What is the point, really, of historical comparison? How do you measure a basketball mutation, which is what the Golden State Warriors have become, with their long-distance dialing that makes comparing them with storied NBA teams of yore like distinguishing between a smartphone and a landline?
You watched Stephen Curry and Klay Thompson dishearten and finally defeat a resolute Oklahoma City team on Monday night in Game 7 of the Western Conference finals. You watched them make 3-point shots over the outstretched arms of men much taller, and you found yourself saying the unbelievable, ridiculous, stupefied words you mouth when you can’t quite believe what you’re seeing.
It is practically a reinvented game these so-called Splash Brothers are playing, having drastically extended the standard scoring range, the acceptable area from which to consistently unload and succeed.
After the Warriors had finally moved on to an NBA finals rematch with LeBron James and his Cleveland Cavaliers with a 96-88 victory over the Thunder, someone asked the hard-to-impress Russell Westbrook what Curry had showed him late in the series that was missing earlier.

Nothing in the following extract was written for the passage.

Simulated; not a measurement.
{"formula": "AcCl3", "space_group": "P6_3/m", "property": "point defect", "of": {"defect": "O on Cl's site"}, "method": {"name": "DD-RSH-CAM supercell at one k-point, with the atoms held where r²SCAN+rVV10 left them after a search in PBEsol, and corrected for its size", "program": "VASP 6.6.1, with our DFT code for the band gap and the permittivities, and pydefect 0.10.1 for the correction", "known_error": "Four deep acceptors' levels were 0.4 to 1.2 eV deeper than measured."}, "notes": ["Charges from +3 to −1 were calculated, in a supercell of 48 atoms whose images lie 11.9 Å apart. There, at one mean-value k-point, away from Γ, VASP relaxed 15 defect structures with PBEsol, and then, with r²SCAN+rVV10, the best at each charge that the defect held. A relaxation stops, often at its first step in the second functional, once it is predicted to gain under 4 meV more in the first or 8 meV in the second, and that gain is counted. One that runs out of steps may have up to 50 meV left. The size correction (after Kumagai and Oba) uses a static permittivity of 7.0 to 9.3 by axis.", "VASP then ran DD-RSH-CAM on four of the defect's structures and on the perfect cell, with the atoms held. Those are the states that were stable in r²SCAN or might become so, and the hybrid hasn't tested any other charge. The valence-band top is the perfect cell's highest level, moved by r²SCAN's step from its k-point to the true top, and the gap of 8.0 eV is DD-RSH-CAM's by our DFT code. These values leave out spin–orbit coupling, which narrows the ground state's gap by 0.05 eV. DD-RSH-CAM's share of exact exchange falls from 100% at short range to 31% at long range, which is the inverse of the crystal's electronic permittivity, and is half way between at 0.4 Å.", "The remaining notes are on the crystal's structure and ground state.", "The gap of a halide in r²SCAN+rVV10 is typically 25 to 35% too narrow, by our tests."], "caution": "Some of these results are doubtful; see the notes after them.", "structure": {"cell": {"a": 7.615, "c": 4.553}, "sites": [["Ac", "2c", "1/3", "2/3", 0.25], ["Cl", "6h", 0.3861, 0.0867, 0.25]], "relaxed_in": "r²SCAN+rVV10", "starting_structure": "a measured one from the Crystallography Open Database"}, "values": {"host_band_gap_eV": 7.95, "stable_charges": [2, 1, 0, -1], "transition_levels": [{"charges": "+2/+1", "above_valence_band_eV": 0.99, "below_conduction_band_eV": 6.96}, {"charges": "+1/0", "above_valence_band_eV": 2.41, "below_conduction_band_eV": 5.55}, {"charges": "0/-1", "above_valence_band_eV": 3.11, "below_conduction_band_eV": 4.85}]}, "ground_state": {"method": "r²SCAN+rVV10", "program": "our DFT code", "energy_above_hull_meV_per_atom": 0, "magnetic_order": "none"}, "notes_on_the_results": {"notes": ["As the Fermi level rises through the gap, the defect's charge goes from +2 to +1, then 0, then −1. (+2/+1) lies 0.99 eV above the valence-band top and 6.96 eV below the conduction-band bottom. (+1/0) lies 2.41 eV above the valence-band top and 5.55 eV below the conduction-band bottom. (0/−1) lies 3.11 eV above the valence-band top and 4.85 eV below the conduction-band bottom.", "Counting from the valence-band top, the study from r²SCAN+rVV10's energies, in HSE06's gap of 6.4 eV, has (+2/+1) at 0.19 eV; (+1/0) at 1.43 eV; (0/−1) at 1.70 eV. That puts (+2/+1) 6.18 eV, (+1/0) 4.94 eV and (0/−1) 4.67 eV below HSE06's conduction-band bottom.", "At a charge of −1, it has 3 Ac at 2.40 to 2.45 Å and 6 Cl at 3.02 to 3.71 Å, where Cl had 3 Ac at 3.02 to 3.04 Å and 8 Cl at 3.50 Å (of which 2 Cl are now 3.85 Å away), and lies 0.7 Å off the site. At a charge of 0, with one unpaired electron and 90% of the atoms' spin on one O, it has 3 Ac at 2.65 to 2.70 Å and 5 Cl at 2.65 to 3.70 Å, where Cl had 3 Ac at 3.02 to 3.04 Å and 8 Cl at 3.50 Å (of which 3 Cl are now 3.72 to 3.84 Å away), and lies 0.8 Å off the site. At a charge of +1, it has 4 Cl at 1.68 to 3.56 Å and 2 Ac at 2.61 Å, where Cl had 3 Ac at 3.02 to 3.04 Å and 8 Cl at 3.50 Å (of which 1 Ac is now 4.28 Å away and 4 Cl are now 4.11 to 5.24 Å away), and lies 1.9 Å off the site. At a charge of +2, with one unpaired electron and 78% of the atoms' spin on one O, it has 4 Cl at 1.62 to 3.67 Å and 2 Ac at 2.88 to 2.93 Å, where Cl had 3 Ac at 3.02 to 3.04 Å and 8 Cl at 3.50 Å (of which 1 Ac is now 4.63 Å away and 4 Cl are now 4.59 to 5.85 Å away), and lies 2.5 Å off the site, and one Cl atom has moved 0.7 Å away from the defect's site.", "At a charge of +2, DD-RSH-CAM leaves a force of 1.6 eV/Å, net of any in the perfect cell, on an atom, so that state might gain up to some tenths of an eV by relaxing.", "At a charge of +2 it has moved so far that it is really an interstitial beside a vacancy. Only the nearest neighbours are listed, so longer bonds may be left out.", "In the study in r²SCAN, the last hole at a charge of +2 is bound hardly more deeply, if at all, than one that traps itself in the perfect crystal, which gains 0.78 eV with its self-interaction avoided. So it may belong or pass to the host, and that charge may not be stable.", "The remaining notes are on the crystal's structure and ground state.", "Learned potentials relaxed some other structures of this formula and put them higher, and DFT didn't calculate them, so one may still be lower."]}, "run_times": {"this_property": ["Our DFT code, r²SCAN DFPT permittivity and Born charges with their ground state (8 atoms, 45 k-points, 96-point k-mesh for the field's response in a reduced basis, 640-point k-mesh for the sum of the electric susceptibility): 3.4 min on 4 vCPUs (AMD EPYC).", "Our DFT code, RPA@r²SCAN dielectric matrix at one q-point with its ground state (8 atoms, 2 k-points, 954 empty bands, 150 eV screening cutoff): 24 s on 16 vCPUs (Intel Xeon).", "Our DFT code, DD-RSH-CAM single point (8 atoms, 36 k-points): 19 s on 16 vCPUs (AMD EPYC).", "Our DFT code, DD-RSH-CAM's screened stand-in single point with band energies (8 atoms, 36 k-points, bands at 1 k-point): 46 s on 16 vCPUs (Intel Xeon).", "Our DFT code, r²SCAN single point, 2 runs (8 atoms): 4 s (45 k-points) and 9 s (200 k-points) on 4 vCPUs (AMD EPYC).", "Our DFT code, r²SCAN single point with band energies, 3 runs (8 atoms): from 4 s (45 k-points, bands at 11 k-points) to 10 s (112 k-points, bands at 4 k-points) on 4 vCPUs (AMD EPYC), summing to 23 s.", "Our DFT code, HSE06 single point with band energies (8 atoms, 36 k-points, bands at 1 k-point): 40 s on 16 vCPUs (AMD EPYC).", "Our DFT code, r²SCAN DFPT Γ-point phonons, permittivity and Born charges with their ground state (8 atoms, 45 k-points, 96-point k-mesh for the field's response in a reduced basis, 640-point k-mesh for the sum of the electric susceptibility): 2.0 min on 16 vCPUs (AMD EPYC).", "pydefect, finite-size charge corrections, 18 runs: 2 to 3 s each on 4 vCPUs (Intel Xeon), summing to 41 s.", "Its runs, timed or not, include those on the perfect crystal, and the semilocal search for the defect's structures."]}}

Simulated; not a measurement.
{"formula": "NaMn2VF8", "space_group": "Cmmm", "property": "effective masses", "method": {"name": "r²SCAN+U without spin–orbit coupling or phonons, as the bare bands' conductivity masses, averaged over each edge's carriers at 300 K", "program": "The DFT code and BoltzTraP2 26.3.1"}, "notes": ["A carrier's mass is the harmonic mean over directions.", "The distance to the next band is the least at one k-point, among the states within 0.1 eV of the edge.", "The moments are held in their order, which a real crystal may have lost at 300 K. Another order, even of nearly the same energy, can halve or double a heavy mass.", "Values are capped at 50 mₑ. A heavier mass is only rough, and the interpolation's noise can make it far too light.", "These masses can depend strongly on the U, and with the same U two codes differed by a quarter in one of our tests. Real carriers in such a crystal may hop as small polarons, which are left out.", "The remaining notes are on the crystal's structure and ground state.", "In our tests on five chlorides and bromides, the gap in r²SCAN with a U was up to 1.5 eV too narrow. We have tested no fluoride, whose gap may be several eV too narrow.", "r²SCAN+U can choose the wrong magnetic order, or give one to a crystal that really has none."], "caution": "Some of these results are doubtful; see the notes after them.", "structure": {"cell": {"a": 6.868, "b": 6.886, "c": 6.575}, "sites": [["Na", "2a", 0, 0, 0], ["Mn", "4l", 0, 0.5, 0.248], ["V", "2d", 0, 0, 0.5], ["F", "4i", 0, 0.3134, 0], ["F", "4j", 0, 0.2942, 0.5], ["F", "8o", 0.1927, 0, 0.2881]], "relaxed_in": "r²SCAN+U (U = 1.7 eV on Mn and 1 eV on V)", "starting_structure": "a calculated one from the Alexandria database"}, "values": {"electron_mass_mₑ": "over 50", "electron_masses_by_direction_mₑ": {"along c": "over 50", "along a": "over 50", "along b": "over 50"}, "electron_density_of_states_mass_mₑ": 28, "effective_density_of_conduction_states_at_300_K_per_cm3": 3.7e+21, "distance_to_the_next_conduction_band_of_its_spin_eV": 1.24, "hole_mass_mₑ": "over 50", "hole_masses_by_direction_mₑ": {"along a": 35, "along c": "over 50", "along b": "over 50"}, "hole_density_of_states_mass_mₑ": 34, "effective_density_of_valence_states_at_300_K_per_cm3": 5e+21, "distance_to_the_next_valence_band_of_its_spin_eV": 0.0}, "ground_state": {"method": "r²SCAN+U", "program": "dft", "energy_above_hull_meV_per_atom": 11, "magnetic_order": "antiferromagnetic"}, "notes_on_the_results": {"notes": ["Electrons: 59 mₑ along c, 200 along a and 1300 along b, with a harmonic mean of 130. Their density-of-states mass, with all bands and valleys, is 27.8 mₑ. At the edge's own wavevector, the next band of its spin lies 1.29 eV higher. Among the states within 0.1 eV of the edge, that vertical distance falls to about 1.24 eV.", "Holes: 35.3 mₑ along a, 50 along c and 220 along b, with a harmonic mean of 57. Their density-of-states mass, with all bands and valleys, is 34.2 mₑ. At the edge's own wavevector, the next band of its spin lies 0.03 eV lower. Among the states within 0.1 eV of the edge, that vertical distance falls to zero.", "The gap of these bands, 1.89 eV, is well under HSE06's, 3.40, but HSE06 can overstate the gaps of such compounds, so either may be the nearer.", "The magnetic cell is twice as large as the crystal's primitive cell. That folds the bands, so the next band can be the same one, brought from another wavevector."], "on_the_method": {"known_error": "We have no test on magnets or on bands as narrow as its electrons' and holes', whose masses depend strongly on the functional and the U, and whose real carriers often hop as small polarons."}}, "run_times": {"this_property": ["r²SCAN+U single point with band energies, 6 runs (24 atoms, 128 k-points, spin-polarised): from 6 s (bands at 1 k-point) to 84 s (bands at 320 k-points) on 16 vCPUs, summing to 3.4 min.", "BoltzTraP2, band interpolation and Boltzmann transport (24 atoms, 10 bands, 212 irreducible k-points): 6 s on 4 vCPUs (AMD EPYC).", "Together these used 55 vCPU-minutes."]}}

Westbrook said, impassively: “Our bigs on the switches came out and he made some tough shots over the top of them.”
Westbrook should have added that there was nothing negligent, or lazy, about the Thunder’s defensive resolve in Game 7. The high screens forced Steven Adams and Serge Ibaka to the perimeter time and again to cover Curry or Thompson.
Adams is a 7-footer, weighing 255 pounds; Ibaka is listed at 6-10, 245. Big men are typically at a disadvantage in isolation against smaller, more creative players, but Adams and Ibaka are earnest, athletic defenders who contested and occasionally deflected a Curry or Thompson launch earlier in the series.
Is it easy shooting over an aggressive, skyscraping wingspan, pump-faking, sidestepping, creating just enough space to release with dead-on accuracy from that far away? Try it sometime. See how it goes.
Curry hit 7 3-pointers in Game 7. Thompson, coming off a single-game playoff record of 11 3s (on 18 attempts) in the crucial Game 6 in Oklahoma City, nailed six. In the fourth quarter, they were daggers to the heart of a team more than holding its own from inside the 3-point line.
Curry and Thompson each surpassed the previous individual high of 28 3-pointers (held by Ray Allen and Dennis Scott) made in a single NBA playoff series, Curry with 32, Thompson with 30.
Amid it all, Bill Simmons posted on Twitter that 30 years ago, in the 1986 finals, Boston and Houston combined to hit 17 3-point shots in an entire six-game series won by the Celtics.
Those familiar with Simmons, late of ESPN and now with HBO, will know that he is an unapologetic Celtics fan. And that Boston team, anchored by Larry Bird, won 67 games in 1985-86, losing once at home, and certainly staked its claim as one of the greatest in NBA history.
Many of us who covered sports in that decade have argued that it was the NBA’s best blend of old-school fundamentals combined with the arrival of a new-age athleticism that would manifest itself in the 1990s marketing miracle that became Michael Jordan.
The Lakers of the mid-to-late 1980s — a team that included Mychal Thompson, Klay’s father — belong in any best-ever conversation, given the prime of Magic Johnson’s career, the still-potent Kareem Abdul-Jabbar and the Hall of Fame gifts of James Worthy.
But it was Jordan’s Chicago Bulls team of 1995-96 that won 72 games and the fourth of six championships in eight seasons that these 73-victory Warriors are running a mythical race against. Make no mistake: A generation of Jordan worshippers was poised to gloat had the Thunder been able to close out the Warriors. It will be again if James can deliver a championship to Cleveland.
For all their titles, perhaps the true appraisal of the Jordan-era Bulls came in the 1993-94 season, when Jordan walked away to flail at minor league breaking balls. Scottie Pippen and a cast unintentionally derided as “supporting” won 55 games. They proved to be much more than a backup band, the Jordanaires, when they came within one highly questionable foul call on Pippen of going home with a chance to finish off the New York Knicks and advance to the Eastern Conference finals.